Proper way to use 2D CNN with video input

Hello,i was wondering if the following is the right way to process a video with 2D CNN:

batch_size, timesteps, C, H, W = x.size()
c_in = x.view(batch_size * timesteps, C, H, W)
c_out = self.cnn(c_in)

This seems to work perfect with AlexNet,but when i use a bigger network(say googlenet or resnet) it’s performance downgraded.In addition limited data is not the matter, as there are papers using such big networks with the same Dataset.The only thing to blame from my pov could be the fact that Alexnet doesn’t have BatchNorm, whilst the rest of them do.
(My batch_size = 1 and i don’t use temporal padding)

1 Like

Are you processing c_out somehow afterwards?
Note that different models might use different names for the “last” layer, e.g. model.fc instead of model.classifier.
A batch size of 1 with batch norm layers is usually not a good idea.
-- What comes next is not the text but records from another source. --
Computed values

HISS run on Mg₂Ba₂Sb₃ in P1̄, neutral Mg vacancy (V_{Mg}) (site 1 of 2), 28-atom host supercell (remark: doubtful: the moment doesn't fit the electron count, so bands are partly filled on this k-mesh) finished: calculated largest eigenvalue gap in the neighborhood of the Fermi level = 0.512 eV, calculated energy separation between the highest filled and lowest empty states = 0.000 eV, total spin moment per cell = 1 μB, max. atomic spin moment ms = 0.224 μB
MGGAC run on Sn₂BO₃Br in P321 finished: conduction-band effective mass = 0.77 m0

Simulation summary

r2SCAN+U+rVV10 run on TlCu2TcCl8 (P-1) finished: mean atoms-in-molecules (AIM) basin volume for Tl = 31.5 Å3, mean atoms-in-molecules (AIM) basin volume for Cu = 13.2 Å3, mean atoms-in-molecules (AIM) basin volume for Tc = 12.4 Å3, mean atoms-in-molecules (AIM) basin volume for Cl = 27.4 Å3
DFT-r2SCAN run on Ba3RhO6 (C2/m) finished: mean atoms-in-molecules (AIM) basin volume for Ba = 23.7 Å3, mean atoms-in-molecules (AIM) basin volume for Rh = 9.6 Å3, mean atoms-in-molecules (AIM) basin volume for O = 14.4 Å3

You could try to replace the batch norm layers by e.g. instance norm, change the momentum argument, remove them, etc.

1 Like

Thank you for your reply,
c_out is then processed by an RNN (CNN+RNN+Log_Softmax and is trained with CTC loss).As far as different names are concerned this is definitely not the problem.I am going to try replacing batch norm layers and i 'll let you know.
Thanks again.